Binary upgrade

Replace the pg_doorman binary on a running server. Idle clients are handed to the new process over a Unix socket together with their cancel keys and prepared-statement cache, so they keep using the same TCP connection without reconnecting. Clients inside a transaction finish on the old process and migrate the moment they become idle. Operators get a kill -USR2 and an exit status; applications get neither a reconnect storm nor a wave of auth/SCRAM handshakes against PostgreSQL.

Quick start

# 1. Install the new binary at the path used by the running service.
install -m 0755 pg_doorman_new /usr/bin/pg_doorman

# 2. Validate the new binary against the live config before triggering
#    the upgrade. SIGUSR2 also runs `-t` and aborts on failure, but
#    catching it here gives you a chance to fix the config without
#    touching the running server.
/usr/bin/pg_doorman -t /etc/pg_doorman/pg_doorman.toml

# 3. Trigger the upgrade. With `ExecReload=/bin/kill -SIGUSR2 $MAINPID`
#    in the unit, `systemctl reload` sends SIGUSR2 to start binary
#    upgrade. pg_doorman then validates config, starts the child,
#    migrates state where possible, and drains the old process.
#    systemd delivers the signal to the
#    tracked MainPID, so this targets the single correct process even
#    when other pg_doorman instances are running on the host. Direct
#    `kill -USR2 $(pgrep -f /usr/bin/pg_doorman)` works but matches by
#    command line and can hit every instance, which is why packaged
#    installs go through systemctl.
sudo systemctl reload pg_doorman.service

# A successful reload only means systemd delivered SIGUSR2. Validation,
# child startup, MAINPID handoff, and client migration happen inside
# pg_doorman. Verify them in the next step and in the logs.

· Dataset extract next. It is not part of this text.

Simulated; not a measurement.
{"formula": "C12H17NO7", "space_group": "C2", "property": "relaxed structure and formation energy", "method": {"name": "r²SCAN+rVV10", "program": "dft", "known_error": "On molecular and organic crystals with hydrogen in our tests, none with a Hubbard U, it put 14 formation energies 0.1 eV per atom below their measured enthalpies, and made volumes 5% too small, on average. Its competing phases and elements may have used any of our builds. Put on one zero, their energies agreed within 0.13 meV per atom in nine of ten, but about one magnetic run in fifty ended in another state."}, "notes": ["The hull is built from a list of measured and predicted phases of these elements, in the same method. Most of those were relaxed by a learned potential and then loosely by DFT, which in a few left the potential's cell as it was.", "The formation energy leaves out zero-point energy, which matters with so much hydrogen, and in our tests those of compounds rich in N–H bonds lay 0.06 to 0.19 eV per atom below their measured enthalpies.", "The cohesive energy is relative to free atoms, and not to free molecules.", "An organic compound can lie far above the hull and still keep, since its bonds change only over high barriers.", "The groups are judged by their atoms' distances, and leave out bonds to metals.", "A label such as C1 counts that element's sites, in the structure's order.", "The formation energy is relative to graphite, H₂ molecules, O₂ molecules and N₂ molecules.", "Our list of phases has no other structure of this formula, so none was compared.", "In a crystal of molecules, the gap in r²SCAN+rVV10 was typically 35 to 45% narrower than by G₀W₀ in our tests."], "values": {"formation_energy_eV_per_atom": -0.437, "energy_above_hull_meV_per_atom": 209, "cohesive_energy_eV_per_atom": 4.68, "band_gap_eV": 5.27, "gap_is_direct": false, "least_direct_gap_eV": 5.3, "density_g_per_cm3": 1.45, "volume_Å3_per_atom": 8.89, "magnetic_order": "none", "covalent_groups_of_non_metals_per_formula_unit": {"C12H17NO7": 1}, "dimensions_of_bonding": 0, "is_polar": true, "nearest_neighbours_Å": {"H–N": 1.02, "C–H": 1.09, "C–O": 1.21}, "neighbours": {"C1": "2 H at 1.09 and 1.10 Å (109° apart), 1 O at 1.42 Å and 1 C at 1.51 Å (O–C–C 109°)", "C2, C3 and C5": "1 H at 1.09 to 1.10 Å, 1 O at 1.41 to 1.45 Å and 2 C at 1.51 to 1.54 Å", "C4": "1 H at 1.09 Å, 1 N at 1.45 Å and 2 C at 1.53 and 1.54 Å", "C6": "2 O at 1.22 and 1.36 Å and 1 N at 1.35 Å", "C7": "1 H at 1.09 Å, 2 O at 1.39 and 1.44 Å and 1 C at 1.53 Å", "C8": "2 O at 1.43 and 1.44 Å and 2 C at 1.51 and 1.52 Å", "C9, C10 and C11": "3 H at 1.09 Å and 1 C at 1.49 to 1.52 Å", "C12": "2 O at 1.21 and 1.36 Å and 1 C at 1.49 Å", "H1, H2, H3, H5, H6, H7, H8, H9, H10, H11, H12, H13, H14, H15, H16 and H17": "1 C at 1.09 to 1.10 Å", "H4": "1 N at 1.02 Å, facing 1 O at 1.84 Å (N–H···O 161°)", "O1, O2, O3, O5 and O6": "2 C at 1.36 to 1.45 Å (108 to 116° apart)", "O4 and O7": "1 C at 1.21 to 1.22 Å", "N": "1 H at 1.02 Å and 2 C at 1.35 and 1.45 Å (C–N–C 111°)"}, "lowest_mixture_of_other_formulas": [{"formula": "H2O", "space_group": "R-3", "share_of_atoms": 0.486, "formation_energy_eV_per_atom": -1.067, "structure_is_from": "the Materials Project"}, {"formula": "C", "share_of_atoms": 0.324}, {"formula": "NH3·H2O", "space_group": "Pbca", "share_of_atoms": 0.189, "formation_energy_eV_per_atom": -0.675}], "energy_above_that_mixture_meV_per_atom": 209}, "structure": {"cell": {"a": 17.56, "b": 7.64, "c": 11.401, "beta": 120.61}, "sites": [["C", "4c", 0.0193, -0.0011, 0.3418], ["C", "4c", 0.0341, 0.1936, 0.3689], ["C", "4c", 0.0393, 0.4838, 0.7092], ["C", "4c", 0.0494, 0.5495, 0.3112], ["C", "4c", 0.0493, 0.2886, 0.7344], ["C", "4c", 0.0649, 0.6114, 0.9056], ["C", "4c", 0.1274, 0.4231, 0.3844], ["C", "4c", 0.1369, 0.0424, 0.751], ["C", "4c", 0.169, 0, 0.8994], ["C", "4c", 0.2051, 0.9945, 0.7132], ["C", "4c", 0.2215, 0.9814, 0.246], ["C", "4c", 0.2458, 0.4102, 0.6145], ["H", "4c", 0.0159, 0.9678, 0.2451], ["H", "4c", 0.0495, 0.2212, 0.473], ["H", "4c", 0.0516, 0.5215, 0.6281], ["H", "4c", 0.0631, 0.6245, 0.1357], ["H", "4c", 0.0589, 0.2642, 0.8362], ["H", "4c", 0.0697, 0.6713, 0.3691], ["H", "4c", 0.0733, 0.9249, 0.423], ["H", "4c", 0.1183, 0.0169, 0.9266], ["H", "4c", 0.1835, 0.8816, 0.1703], ["H", "4c", 0.179, 0.4524, 0.3612], ["H", "4c", 0.1848, 0.0436, 0.6116], ["H", "4c", 0.1906, 0.8641, 0.9198], ["H", "4c", 0.2112, 0.8525, 0.7133], ["H", "4c", 0.2252, 0.0838, 0.9645], ["H", "4c", 0.1771, 0.09, 0.2326], ["H", "4c", 0.225, 0.5279, 0.7674], ["H", "4c", 0.2314, 0.5513, 0.2129], ["O", "4c", 0.0588, 0.9483, 0.6588], ["O", "4c", 0.1062, 0.2471, 0.353], ["O", "4c", 0.1042, 0.5722, 0.8328], ["O", "4c", 0.1073, 0.6655, 0.0224], ["O", "4c", 0.1221, 0.2271, 0.7256], ["O", "4c", 0.1609, 0.4591, 0.5264], ["O", "4c", 0.2114, 0.8235, 0.42], ["N", "4c", 0.0228, 0.5803, 0.1699]], "relaxed_in": "r²SCAN+rVV10", "before_relaxation": {"source": "a measured one from the Crystallography Open Database", "space_group": "C2", "cell": {"a": 17.958, "b": 7.849, "c": 11.428, "beta": 120.22}, "sites": [["C", "4c", 0.019, 0, 0.3219], ["C", "4c", 0.0333, 0.1875, 0.3562], ["C", "4c", 0.0403, 0.4696, 0.7135], ["C", "4c", 0.0462, 0.5398, 0.3086], ["C", "4c", 0.0485, 0.281, 0.7416], ["C", "4c", 0.0658, 0.6023, 0.9068], ["C", "4c", 0.1229, 0.4168, 0.3743], ["C", "4c", 0.1325, 0.0369, 0.7618], ["C", "4c", 0.1668, 0.0043, 0.9109], ["C", "4c", 0.197, 0.982, 0.7197], ["C", "4c", 0.2243, 0.9581, 0.2604], ["C", "4c", 0.2421, 0.3965, 0.5982], ["H", "4c", 0.0111, 0.9808, 0.2316], ["H", "4c", 0.047, 0.2068, 0.4506], ["H", "4c", 0.0478, 0.4964, 0.6354], ["H", "4c", 0.0522, 0.6203, 0.1447], ["H", "4c", 0.0602, 0.2619, 0.835], ["H", "4c", 0.0608, 0.6468, 0.3616], ["H", "4c", 0.0694, 0.9349, 0.3875], ["H", "4c", 0.1239, 0.0378, 0.9342], ["H", "4c", 0.1646, 0.9233, 0.2044], ["H", "4c", 0.1661, 0.4528, 0.3496], ["H", "4c", 0.1769, 0.0187, 0.6275], ["H", "4c", 0.1796, 0.8841, 0.93], ["H", "4c", 0.2025, 0.8589, 0.7249], ["H", "4c", 0.2189, 0.0703, 0.9642], ["H", "4c", 0.2279, 0.0814, 0.2603], ["H", "4c", 0.2416, 0.4096, 0.7755], ["H", "4c", 0.2475, 0.5334, 0.2201], ["O", "4c", 0.0555, 0.9442, 0.6751], ["O", "4c", 0.1024, 0.2462, 0.3383], ["O", "4c", 0.1041, 0.5577, 0.8347], ["O", "4c", 0.1069, 0.6544, 0.022], ["O", "4c", 0.1182, 0.2148, 0.7305], ["O", "4c", 0.1582, 0.4433, 0.5166], ["O", "4c", 0.2181, 0.8195, 0.4424], ["N", "4c", 0.0201, 0.578, 0.1689]]}}, "measured": ["The calculation began from the structure of COD 4020208 (Journal of Organic Chemistry, 2005, doi:10.1021/jo0500129)."], "notes_on_the_results": {"notes": ["DFT reaches this structure both by itself and after a learned potential has taken the relaxation's first steps. No distortion of lower symmetry was looked for, except any that an order of spins or orbitals brings, so the crystal may be unstable against one.", "Its volume ends 5% smaller than in the measured structure from which it began. The calculation leaves out thermal and zero-point expansion.", "The strongest bonds, judged by their lengths, form separate C₁₂H₁₇O₇N groups, and the shortest contact between those is H–O at 1.84 Å. Between atoms other than H it is O–N at 2.83 Å.", "No moments survive from a start with parallel spins.", "The band gap is indirect, from Γ to the zone-boundary point k = (1, 0, 0). The least direct gap lies at the zone-boundary point k = (1, 0, 0). Here k is in the reciprocal axes of the conventional cell."]}, "run_times": {"relaxation_and_ground_state": ["The learned potential PET-MAD, first guess at the structure, which DFT may not use (74 atoms): 53 s on 4 vCPUs (Intel Xeon).", "r²SCAN+rVV10 single point, 2 runs (74 atoms, 16 k-points, spin-polarised): 19 s each on 16 vCPUs (AMD EPYC).", "r²SCAN+rVV10 relaxation, 3 runs (74 atoms): from 24 s (60 k-points, 2 steps) to 43 s (16 k-points, 15 steps) on 16 vCPUs (AMD EPYC), summing to 1.7 min.", "r²SCAN+rVV10 single point with band energies, 2 runs (74 atoms, 18 k-points): 15 s (bands at 10 k-points) and 77 s (bands at 52 k-points) on 16 vCPUs.", "Together these used 65 vCPU-minutes."]}}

{"property": "core-level binding energies and their shifts (XPS)", "surface": "bare C54-TiSi₂(001)", "species": "AlEt3 (triethylaluminium), adsorbed whole. 2 of its C are each bonded to 1 Ti of the surface; 3 of its H are each bonded to 1 Ti of the surface; its Al is bonded to 1 Si and 1 Ti of the surface.", "structure_from": "r²SCAN+rVV10 in our DFT code relaxed it, after a search with a learned potential. It's the lowest structure found in which the adsorbate stays whole, and its reactions, which may lead lower, weren't searched for. In that functional it lies at -2.25 eV from the clean slab and the free adsorbate.", "series": ["Core levels after adsorption of compounds of Al on bare C54-TiSi₂(001), changing the ligands", "Core levels after adsorption of AlEt3 on bare silicides and aluminides, changing the compound"], "slab": "The slab was cut from the bulk crystal, with 4 atomic layers. The lowest 2 are held at the bulk's places. Here its cell has 32 Ti, 64 Si, Al, 6 C and 15 H in all, on 1.57 nm², which makes 0.64 of the added species per nm². This four-layer slab takes a slight (2×1) distortion, which is calculated and not a measured one. The clean face is metastable, as a rearranged form of a slab of 96 atoms lies about 1.1 eV lower in r²SCAN+rVV10.", "definition": "A binding energy is the energy that takes one electron out of that atom's core shell, with the other electrons relaxed and the nuclei held, as in the main line of an X-ray photoelectron spectrum (XPS). It counts from the Fermi level. For a shift from a gas, the clean face's work function is added. A shift is this line less the other, so that a positive one is a higher binding energy. Its initial-state part is the change in the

# 4. Verify: systemd tracks the new MainPID (Type=notify receives
#    `MAINPID=<new_pid>` from the child during the handoff). Active
#    state and the admin console confirm clients are still attached.
systemctl show -p MainPID --value pg_doorman.service
psql -h pgdoorman -p 6432 -c 'SHOW POOLS;'  # served by the new process

The same upgrade can be triggered from the admin console:

UPGRADE;

UPGRADE sends SIGUSR2 to the running process, which is the same code path as kill -USR2. A successful command response means the signal was sent, not that validation and migration have finished.

How the upgrade works

                        SIGUSR2
                           |
                           v
               +-----------------------+
               | 1. Validate config    |
               |    (pg_doorman -t)    |   -- fail --> abort, keep serving
               +-----------+-----------+
                           |
                           v
               +-----------------------+
               | 2. Spawn new process  |
               |    socketpair()       |
               |    inherit-fd         |
               |    readiness pipe     |   -- wait up to 10s
               +-----------+-----------+
                           |
             +-------------+-------------+
             |                           |
             v                           v
  +---------------------+    +---------------------+
  | OLD process         |    | NEW process         |
  |                     |    |                     |
  | 3. Idle clients     |    | migration_receiver  |
  |    serialize state  +--->+    reconstruct      |
  |    dup() + SCM_RIGHTS    |    spawn client     |
  |                     |    |    handle()         |
  | 4. In-tx clients    |    |                     |
  |    finish tx        |    | Accepts new conns   |
  |    migrate on idle  +--->+                     |
  |                     |    |                     |
  | 5. Shutdown timer   |    +---------------------+
  |    poll 250ms       |
  |    exit when empty  |
  +---------------------+

Phase 1: Config validation

The running process executes the same binary path it was started with, using -t and the current config file. After the install in the quick start, that path points to the new binary, so the check validates the binary that will take over. If validation fails, the upgrade is aborted and the old process keeps serving traffic. An error banner appears in the logs:

!!!  BINARY UPGRADE ABORTED - SHUTDOWN CANCELLED  !!!
!!!  FIX THE CONFIGURATION BEFORE ATTEMPTING BINARY UPGRADE AGAIN  !!!
!!!  THE SERVER WILL CONTINUE RUNNING WITH THE CURRENT BINARY  !!!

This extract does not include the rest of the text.